Alongside the Milan-X and Zen 4 Epyc processors, AMD today also unveiled the MI200 data center GPU (accelerator). Packing a chiplet based design, incorporating up to 14,080 stream processors across 220 CUs and two dies/chiplets, we’re looking at the most advanced accelerator ever designed. Each chiplet features eight shader engineers (total 16) with 16CUs (capable of full-rate FP64 and packed FP32 compute) each and a 2nd Gen Matrix Engine for mixed-precision compute (FP16 and BF16).

The following technologies power the Instinct MI200 lineup:

AMD CDNA 2 architecture – 2nd Gen Matrix Cores accelerating FP64 and FP32 matrix operations, delivering up to 4X the peak theoretical FP64 performance vs. AMD previous-gen GPUs.
Leadership Packaging Technology – Industry-first multi-die GPU design with 2.5D Elevated Fanout Bridge (EFB) technology delivers 1.8X more cores and 2.7X higher memory bandwidth vs.
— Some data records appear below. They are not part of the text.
| Crystal | Space group | Functional | Remark | Mixing energy relative to Nb2WSe6 and Nb2WS6 in the C2/m structure [meV per atom] |
|---|---|---|---|---|
| Nb2S4Se2W | No. 8 | HSE06+D3(BJ) | doubtful: it includes the strain energy of another functional's geometry | 4.278 |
crystal; case; method; remark; result
intralayer interstitial B in free-standing monolayer MoTe2 (2H phase); -; DFT-HSE06; not checked against measurements; binding energy of the free neutral atom to the sheet (positive if bound) 4.93 eV
amorphous In-Zn mixed oxide with a molar In-to-Zn ratio of 1:1; "H atom (neighbours Zn at 1.74 Å (which has 4 O), Zn at 1.76 Å (4 O); nearest O at 2.30 and 2.36 Å) with the most spin in its sphere at interstitial H (charge 0; as H on metal; nearest metals Zn at 1.7 Å, Zn at 1.8 Å, In at 3.0 Å, In at 3.1 Å and Zn at 3.2 Å)"; HSE06 on r²SCAN geometries; "a learned potential made the glass; the structure isn't a minimum in HSE06; this form is never the stable one in HSE06"; "isotropic ¹H HFCC 799 MHz; principal ¹H hyperfine coupling constant of least magnitude 796 MHz; middle eigenvalue of the ¹H hyperfine matrix (ordered by magnitude) 800 MHz; ¹H hyperfine coupling tensor principal component (largest in magnitude) 801 MHz"
gas-phase reaction MoCl5 + B(OH)(OSiH3)2 → Mo(OB(OSiH3)2)Cl4 + HCl; "second reactant: a molecular model of boron's hydroxyl; surface modeled: silica"; transition-state theory with Eckart tunneling on PBE0-D3(BJ)//ωB97X-D3(BJ); not checked against measurements; "log10 of the high-pressure-limit rate constant (cm³ molecule⁻¹ s⁻¹) at 100 °C -19.0; log10 of the high-pressure-limit rate constant (cm³ molecule⁻¹ s⁻¹) at 200 °C -18.4; log10 of the high-pressure-limit rate constant (cm³ molecule⁻¹ s⁻¹) at 300 °C -18.0; log10 of the high-pressure-limit rate constant (cm³ molecule⁻¹ s⁻¹) at 400 °C -17.7"
α-quartz SiO2; Cu(i), spin magnetic moments of 0 and 1 μB in charge states +1 and 0, respectively; DD-r²SCAN; "one charge is never the lowest (negative U); one vibration describes it poorly; from an extrapolated curve; such values missed their lab check"; Huang-Rhys parameter for charge state 0, from the relaxed geometry of charge state +1 84
rs-MgO; (111) film clamped to the lattice of NbN, space group R-3m, pseudocubic axes a ≤ b ≤ c, single domain at 0 K and fixed strain; DFT (LDA); "not checked against measurements; r2SCAN+rVV10 misses the rise in permittivity seen in real (Be,Mg)O films"; "minimum principal static relative permittivity 12.0; second-largest principal static dielectric constant 12.4; maximum principal static relative permittivity 12.4"
the aqueous cleavage of the Si-O bond of Si(OH)3-OPO(OH)2 (a cluster model of phosphosilicate glass) by acid hydrolysis with H3O⁺; 3 further explicit waters, etchant at 1 mol/L, associative path; DLPNO-CCSD(T)/CBS//B3LYP-D4 plus ωB97M-V/SMD solvation; "this method missed its lab check; probably too high, as the hydronium must stay beside the bond"; "Gibbs free energy of the reactant complex relative to the separated reactants at 25 °C 13.8 kJ mol⁻¹; ΔG of the first intermediate (adduct) vs. separated reactants at 25 °C 45.1 kJ mol⁻¹; relative free energy at 25 °C of the adduct formed as the second intermediate, with the sum of the isolated reactants set to zero 65.2 kJ mol⁻¹; Gibbs energy ΔG of the post-reactive complex relative to the reactants at infinite separation (25 °C) 18.3 kJ mol⁻¹"
[Ru(H2O)6]³⁺(aq) + C2H2N3⁻(aq) ⇌ [Ru(C2H3N3)(OH)(H2O)4]²⁺(aq) + H2O; ligand, in any protonation state: 1,2,3-triazole; ωB97M-V/C-PCM//B3LYP-D4 with no outer waters; the same calculation in ωB97M-V/SMD missed its lab check; log10 of the association constant at 25 °C 37.9
Si(100)-(2×1):H with H–Si–Si–H dimers; "Cl atom (in Cl3Ga; bonded to Ga; one of 2 alike) of reacted GaCl3 (inserted into a surface Si-Si bond), adsorbate coverage of 0.85 per nm²"; r²SCAN on r²SCAN+rVV10 geometries; other products may be lower; "Cl Bader charge (ground state) -0.58 e; final-state partial charge on Cl from Bader analysis, including the charge of the core hole 0.10 e; increase in the adsorbate's Bader electron population with the core hole (an overestimate of the charge transfer) 0.38"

r2SCAN + T-matrix and Boltzmann transport run on 4H-silicon carbide (No. 186), carbon monovacancy (V_C), 4H polytype, hexagonal (h) C site, charge +2, no free-carrier scattering, averaged over directions (remark: this method missed its lab check on dopants that give free carriers; the defect's scattering is probably a little low; a lower structure may have been missed; this charge state may not be the stable one) finished: kL (300 K, defect conc. 1e17 cm⁻³) = 427 W/m·K, 300 K lattice thermal conductivity at a defect density of 1E18 cm-3 = 413 W/m·K, phonon thermal conductivity at 300 K and a defect density of 1 × 10¹⁹ cm⁻³ = 337 W/m·K, phononic thermal conductivity at 300 K with 1 × 10²⁰ defects per cubic centimeter = 185 W/m·K
PBEsol (partly with r2SCAN force constants) + T-matrix and Boltzmann transport run on aluminum nitride, nitrogen monovacancy (V_N), charge +1, no free-carrier scattering, averaged over directions (remark: the same calculation in r2SCAN missed its lab check on dopants that give free carriers; the defect's scattering is probably a little low; a lower structure may have been missed; this charge state may not be the stable one) finished: kL (300 K, defect conc. 1e17 cm⁻³) = 312 W/m·K, 300 K lattice thermal conductivity at a defect density of 1E18 cm-3 = 308 W/m·K, phonon thermal conductivity at 300 K and a defect density of 1 × 10¹⁹ cm⁻³ = 275 W/m·K, phononic thermal conductivity at 300 K with 1 × 10²⁰ defects per cubic centimeter = 167 W/m·K, lattice thermal conductivity (LTC) with 1 × 10^21 defects/cm^3 at T = 300 K = 64.9 W/m·K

First-principles data

Q: What does DFT-HSE06 give for a (110)-cut slab of RhPt₂Ni₂Al₅ (with a thickness of about 8 Å, orientation given in the ordered crystal's own axes)?
A: The workfunction is 4.8 eV.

Computed values

| formula | space group | system | functional | remark | result |
|---|---|---|---|---|---|
| orthorhombic SrHfO₃ | Pnma | vanadium substitutional on Sr, on 1 of 8 sublattice sites | HSE | doubtful: the cells may differ in a second way, such as a distortion that only some of them made, so their differences needn't come from the stated change | mean distance between the dopant and its 8 nearest neighbours 2.546 Å |
| NiSi2 | Fm-3m | Hf substituting for Ni, 1 in 8 | r²SCAN | - | mean distance between the dopant and its 8 nearest neighbours 2.607 Å; relative change in volume per atom 5.862 % |
| Fe1 Ru5 Sc6 | C2/m | Ni substitutional on Ru (site 1 of 3), on 1 of 10 sublattice sites | r²SCAN | - | mean distance between the dopant and its 8 nearest neighbours 2.772 Å; relative change in volume per atom -0.297 % |
| Fe3Ge | Fm-3m | Pt substituting for Fe (next to 8 Fe), 16.7% Pt | GGA-PBEsol | - | mean distance between the dopant and its 8 nearest neighbours 2.613 Å; relative change in volume per atom 9.374 % |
Zr4Ni5Ag3Sn4 in P-43m (on the lattice of Zr4Ag3Pd5Sn4) was studied in DFT-r2SCAN, where its average nearest-neighbor distance equals 2.821 Å and its Ni-site bond length averaged over the 8 nearest neighbours equals 2.866 Å.
Within DFT-r2SCAN, HfTi₂SiO₈ in #71 (on the lattice of HfSn2SiO8) is found to have an average nearest-neighbor distance of 1.921 Å and a Ti-site bond length averaged over the 6 nearest neighbours of 2.018 Å.
Within DFT-r2SCAN, MoPt4 in I4/m (+2.4% biaxial strain in the (001) plane, other dimensions held) is found to have an average nearest-neighbor distance of 2.774 Å, a minimum first-shell coordination distance d_min of Mo of 2.786 Å and a longest Mo bond length in the first coordination shell of 2.864 Å.
GaBiSe₂ in #166 (on the lattice of GaBiTe2) was studied in DFT-r2SCAN, where its average nearest-neighbor distance equals 3.099 Å and its Se-site bond length averaged over the 6 nearest neighbours equals 3.148 Å.
Within DFT-r2SCAN, 10H-ZnS in P63mc (+0.75% shear strain between [11-20] and [1-100]) is found to have an average nearest-neighbor distance of 2.331 Å, a minimum first-shell coordination distance d_min of S of 2.331 Å and a longest S bond length in the first coordination shell of 2.338 Å.
fergusonite lutetium niobate (+2% uniaxial strain along [010], other dimensions held) was studied in DFT-HSE06, where its average nearest-neighbor distance equals 1.937 Å, its minimum first-shell coordination distance d_min of O equals 1.843 Å and its longest O bond length in the first coordination shell equals 1.913 Å.
orthorhombic perovskite SRO (+3.38% shear strain between [010] and [100]) was studied in DFT-PBEsol, where its average nearest-neighbor distance equals 2.070 Å, its minimum first-shell coordination distance d_min of Ru equals 1.969 Å and its longest Ru bond length in the first coordination shell equals 1.985 Å.
TiWRu₃Co₃ in #115 (+2% biaxial strain in the (100) plane, other dimensions held) was studied in DFT-r2SCAN, where its average nearest-neighbor distance equals 2.596 Å, its minimum first-shell coordination distance d_min of Ti equals 2.650 Å and its longest Ti bond length in the first coordination shell equals 2.748 Å.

Simulation summary

rhombohedral W2SnMg4O12 [R-3] by r²SCAN -> net magnetic moment 0.00 μB/atom
zinc-blende HgSe [F-43m] by vdW-DF3-opt2 -> net magnetic moment 0.00 μB/atom
monoclinic Pt6FeMn3 [Cm] by r²SCAN (remark: the magnetic order is undecided) -> net magnetic moment 0.00 μB/atom
orthorhombic TiZrN [Pmmn] by r²SCAN -> net magnetic moment 0.00 μB/atom
monoclinic OsCoGd2B4 [P21/m] by r²SCAN -> net magnetic moment 1.64 μB/atom
tetragonal GaFe [P4/mmm] by r²SCAN -> net magnetic moment 0.00 μB/atom
rhombohedral Cd3Ag6As4Se9S3 [R3] by r²SCAN -> net magnetic moment 0.00 μB/atom
hexagonal Zr2Sc [P63/mmc] by r²SCAN -> net magnetic moment 0.00 μB/atom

At the DFT (r2SCAN) level, orthorhombic ordered In0.75Ga0.25As0.5Sb0.5 in Pmm2 (under biaxial strain of +3% in the (001) plane) shows an E_strained − E_unstrained of 11.51 meV/atom and an avg. in-plane stress (+ = tension) of 1.949 GPa. At the MACE-MPA-0 (machine-learned potential) level, orthorhombic ZrSi2 in Cmcm (uniaxially strained by +1.5% along [100]) shows an E_strained − E_unstrained of 2.740 meV/atom and an axial stress under uniaxial loading (tensile positive) of 3.490 GPa. According to DFT (LDA), rhombohedral Sb4S3 in R-3m (under biaxial strain of +2% in the (0001) plane) has an E_strained − E_unstrained of 5.965 meV/atom and an avg. in-plane stress (+ = tension) of 1.889 GPa. At the MS-B86bl level, NaCaIrH6 in P4/nmm (+0.8% biaxial strain in the (001) plane) shows an E_strained − E_unstrained of 0.275 meV/atom and an avg. in-plane stress (+ = tension) of 0.624 GPa. At the MACE-MPA-0 (machine-learned potential) level, hexagonal Sc2MgN in P63/mmc (under biaxial strain of +3% in the (0001) plane) shows an E_strained − E_unstrained of 18.94 meV/atom and an avg. in-plane stress (+ = tension) of 5.389 GPa. According to Stillinger-Weber (force field), rhombohedral ordered HgS0.2Se0.2Te0.6 in R3m (under biaxial strain of +0.8% in the (0001) plane) has an E_strained − E_unstrained of 0.948 meV/atom and an avg. in-plane stress (+ = tension) of 0.617 GPa. At the MACE-MPA-0 (machine-learned potential) level, monoclinic NbTiSi4 in C2/m (under biaxial strain of -1.5% in the (001) plane) shows an E_strained − E_unstrained of 5.066 meV/atom and an avg. in-plane stress (+ = tension) of -3.719 GPa. At the PET-OMat-S (machine-learned potential) level, monoclinic Cu6Ag6RuCo3 in Pm (+1% axial strain along [100] at fixed cross-section) shows an E_strained − E_unstrained of 0.874 meV/atom and an axial stress under uniaxial loading (tensile positive) of 1.987 GPa.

Simulation summary

We ran PBEsol on PbSn2Si [P-4m2] (at the lattice parameters of Sn2GeSi) and found that its mean nearest-neighbour distance is 2.573 Å and its average nearest-neighbor distance at the 4-coordinate Pb site is 2.725 Å. When GeZrO3 [Amm2] is calculated with SevenNet-l3i5 (machine-learned potential), the min. optical phonon freq. at Γ (imag. as negative) is -199.9 1/cm.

formula  space group  functional  result
ScMo2Fe9  R-3m  r2SCAN  plasma frequency 2.93 eV; rms Fermi velocity 2.60 ×10⁵ m/s; resistivity times mean free path 16.1 ×10⁻¹⁶ Ω m²; lowest plasma frequency 2.88 eV; highest plasma frequency 2.96 eV; resistivity times mean free path along best axis 15.3 ×10⁻¹⁶ Ω m²
Ba₂TmInSe₅  Cmc2₁  r2SCAN+rVV10  distance to the next valence band 0.01 eV
bartelkeite (PbFeGe₃O₇(OH)₂·H₂O)  -  r2SCAN+U  elastic constant (C11) 185 GPa; elastic constant (C12) 63.9 GPa; elastic constant (C13) 65.1 GPa; elastic constant (C22) 193 GPa; elastic constant (C23) 77.6 GPa; elastic constant (C33) 141 GPa
BaSrSb₃  Pnna  r2SCAN+rVV10  volume 35 Å³ per atom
Calculations on orthorhombic SrCuO2 with r2SCAN yield a quadrupole coupling size (Cu) of 12.6 MHz and a highest NQR line (Cu) of 6.86 MHz.

Calculations on Ni2BiS [Pmma] with r²SCAN+rVV10 yield a volume of 18 Å³ per atom.

With r²SCAN+U, we obtain for Cr3 Fe3 Li4 Nb2 O16 [Cm] a formation energy of -2.4 eV per atom.

With r²SCAN+rVV10, we obtain for C15H9BrClF4IO3 [P-1] an electrons per atom (filled shells, F 2p) of 5.2 and a band centre from the valence band top (filled shells, F 2p) of -6.52 eV.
First-principles data

crystal, space group, system, method, result
Mg₂O₄V, Fd3̄m, -, GAM, density of states within about 0.4 eV of the Fermi level 0.369 states/eV per atom; spin polarisation near the Fermi level 100 %; largest spin moment on one atom 1.057 μB
L12 Rh₃Ta, -, -, rSCAN, density of states within about 0.4 eV of the Fermi level 0.567 states/eV per atom
Cu₂Pt₉Ta, P4/mmm, "neutral copper vacancy (V_Cu), 24-atom cell", SOGGA, density of states within about 0.4 eV of the Fermi level 0.892 states/eV per atom
In₅Pt, P2₁/m, "(100) slab, 8.3 Å film", GGA-PBEsol, density of states within about 0.4 eV of the Fermi level 0.476 states/eV per atom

Simulation summary

Q: What does r²SCAN give for a Mgᵢ center in zinc-blende aluminum arsenide [F-43m] (charge +2)?
A: The d(Mg–As) for the 4 closest As atoms is 2.52 Å, the harmonic magnesium–arsenic stretch constant for the 4 closest arsenic atoms is 4.7 eV/Å², the d(Mg–Al) for the 6 closest Al atoms is 2.97 Å and the harmonic magnesium–aluminum stretch constant for the 6 closest aluminum atoms is 1.9 eV/Å².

| compound | space group | system | theory | remark | result | measured |
|---|---|---|---|---|---|---|
| WMoTeSeS2 | P3m1 | at 300 K | r²SCAN+rVV10 | metallic, and in good metals electrons carry most of the heat; the lattice part leaves out scattering by electrons, so may be too high | phononic part of the thermal conductivity for heat flow along the crystallographic a axis 64 W/mK; lattice thermal conductivity along [010] 64 W/mK; lattice thermal conductivity along the c axis 0.74 W/mK | - |
| MgSiSr | Pnma, No. 62 | - | r2SCAN | - | percent expansion of the a axis for 1% volume expansion 0.28; percentage b-axis strain at 1% volumetric strain 0.19; Δc/c (%) per 1% ΔV/V 0.52 | - |
| BaF5La | C2/c, No. 15 | - | r2SCAN | has imaginary modes | lowest phonon frequency ω_min (imaginary shown as negative) -17 1/cm; phonon cutoff frequency 454 1/cm; maximum ωLO(Γ) 454 1/cm | - |
| Cd2HgSeTe2 | Cmc2_1, No. 36 | - | HSE06 with spin–orbit coupling | - | intrinsic electron or hole concentration at 600 K 4.5e+15 per cm³; intrinsic electron or hole concentration at 900 K 1.2e+17 per cm³ | - |
| Cl4Cs2Pt | P4/mmm, No. 123 | at T = 300 K | r²SCAN+rVV10 | - | third-order force as a percentage of the second-order force for classical thermal displacements 25; four-phonon percentage of the total scattering rate of heat-carrying phonons 15; percentage contribution of tunneling to thermal conductivity 11 | - |
| chalcopyrite Sb2SiZn | - | at T = 600 K | r²SCAN+rVV10 | - | phononic part of the thermal conductivity for heat flow along the crystallographic a axis 9.4 W/mK; lattice thermal conductivity along [010] 9.4 W/mK; lattice thermal conductivity along the c axis 8.9 W/mK | - |
| LiMgO4V | Cmcm, No. 63 | - | r2SCAN | - | volume 10.7 Å^3/atom | volume = 10.80 Å³/atom (293 K, diffraction) |
| O4WZn | C2/c, No. 15 | holes | HSE06 with spin–orbit coupling | - | peak thermoelectric power factor per relaxation time at 300 K 12 ×10¹⁰ W/(m K² s); peak thermoelectric power factor per relaxation time at 600 K 26 ×10¹⁰ W/(m K² s); peak thermoelectric power factor per relaxation time at 900 K 37 ×10¹⁰ W/(m K² s) | - |
| natrolite (Na2Al2Si3O10·2H2O) | - | - | r2SCAN | - | position of the strongest Raman peak 3467 1/cm; area percentage of the strongest Raman peak 15; absolute Raman efficiency of the dominant peak 14 ×10⁻⁹ per cm per sr; Raman efficiency (total) 90 ×10⁻⁹ per cm per sr; average electronic contribution to the dielectric constant 2.20 | - |
| PbThI6 | P-31c | - | r²SCAN+rVV10 | - | u_rms of Pb along c at 298 K 0.167 Å; u_rms,⊥c(Pb, 298 K) 0.166 Å; u_rms of Th along c at 298 K 0.135 Å; u_rms,⊥c(Th, 298 K) 0.138 Å; u_rms of I along c at 298 K 0.196 Å; u_rms,⊥c(I, 298 K) 0.179 Å | - |
| mullite-type Bi2Fe4O9 | - | - | r²SCAN+U | - | convex hull distance ΔE_hull 0.0 meV/atom; crystallographic density Dx 6.35 g/cm³; ΔEf with SOC -1.536 eV per atom | density = 6530 kg/m³ |
| GeMgNiO4 | Imma, No. 74 | at T = 600 K | r²SCAN+U | - | median mean free path Λ of thermal energy carriers 55 nm; v_median of heat-carrying phonons 4.2 km s⁻¹; median phonon scattering time for heat-carrying modes 12 ps | - |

{"compound": "LaCoO3", "space_group": "Pnma", "measured": "LaCoO3 (R-3c): density 7280 kg/m³ (298 K, from lattice constants)", "method": "r2SCAN+U", "calculated density [g/cm3]": 6.85}
{"compound": "manganese titanium tin oxide MnTi₆SnO₁₆", "space_group": "Cmm2", "method": "r2SCAN+U", "calculated density [g/cm3]": 4.72, "energy relative to competing phases [meV atom⁻¹]": 27}
{"compound": "sodium nickel cobalt oxide NaNi₂CoO₆", "space_group": "Cm", "method": "r2SCAN+U+rVV10", "calculated density [g/cm3]": 4.42, "energy relative to competing phases [meV atom⁻¹]": 13}
{"compound": "Al₂Ca₂GeSi₂Zn", "space_group": "P3m1", "method": "r2SCAN", "calculated density [g/cm3]": 3.19, "energy relative to competing phases [meV atom⁻¹]": 22, "cohesive energy of the solid [eV atom⁻¹]": 3.69, "electronic density of states at the Fermi level N(EF) [per eV per atom]": 0.13}
{"compound": "bismuth vanadium bromide Bi₃V₂Br₄", "space_group": "P1̄", "method": "r2SCAN+rVV10", "calculated density [g/cm3]": 6.07, "energy relative to competing phases [meV atom⁻¹]": 55, "cohesive energy of the solid [eV atom⁻¹]": 3.40}
{"compound": "Ir₃ZnGa₂ intermetallic", "space_group": "P3̄m1", "method": "r2SCAN", "calculated density [g/cm3]": 15.82, "energy relative to competing phases [meV atom⁻¹]": -10, "cohesive energy of the solid [eV atom⁻¹]": 5.20, "electronic density of states at the Fermi level N(EF) [per eV per atom]": 0.17}
{"compound": "chromium molybdenum oxide Cr₃Mo₂O₁₂", "space_group": "Pbcn", "method": "r2SCAN", "calculated density [g/cm3]": 4.16, "energy relative to competing phases [meV atom⁻¹]": 43, "cohesive energy of the solid [eV atom⁻¹]": 5.37}
{"compound": "C₆Li₂N₂Ta₇", "space_group": "C2/m", "method": "r2SCAN", "calculated density [g/cm3]": 11.82, "energy relative to competing phases [meV atom⁻¹]": 88, "cohesive energy of the solid [eV atom⁻¹]": 7.41, "electronic density of states at the Fermi level N(EF) [per eV per atom]": 0.30}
Compound; Theory; Separation work [J m-2]; Shortest nearest-neighbour distance across the interface [angstrom]; Interface dipole (ID) [eV]
Nd2O2S(01-11) on ZnSe(110), lattice match 2; r2SCAN+rVV10; 0.459; 1.99; -1.11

AMD previous-gen GPUs, offering the industry’s best aggregate peak theoretical memory bandwidth at 3.2 terabytes per second.
3rd Gen AMD Infinity Fabric technology – Up to 8 Infinity Fabric links connect the AMD Instinct MI200 with 3rdGen EPYC CPUs and other GPUs in the node to enable unified CPU/GPU memory coherency and maximize system throughput, allowing for an easier on-ramp for CPU codes to tap the power of accelerators.

In terms of memory and bandwidth, we’re looking at HBM2e modules. Eight channels of 1,024-bit memory controllers are connected to 16GB HBM2e stacks (8-hi), resulting in an overall capacity of 128GB (vs 80GB on the NVIDIA A100). The memory chips will run at 3.2Gbps, resulting in an overall bandwidth of 3.2TB/s, once again a good deal more than the 2TB/s possible with the A100 80GB.

The MI200 lineup consists of three SKUs, the OAM exclusive MI250 and MI250X, and the PCIe-based MI210. The MI250X consists of the fully enabled die, with 14,080 cores and an FP64 compute throughput of 383 TFLOPs. The MI215 cuts down the core count to 13,312, resulting in an FP64 throughput of 362.1 TFLOPs. The exact configuration of the MI210 remains unknown.

AMD showed off some promising numbers compared to NVIDIA’s A100 SXM. We’re looking at gains of up to 3x in HPC workloads from AMG, Quicksilver, and HPL. It’ll be interesting to see how NVIDIA’s own MCM design “Hopper” holds up against the MI200.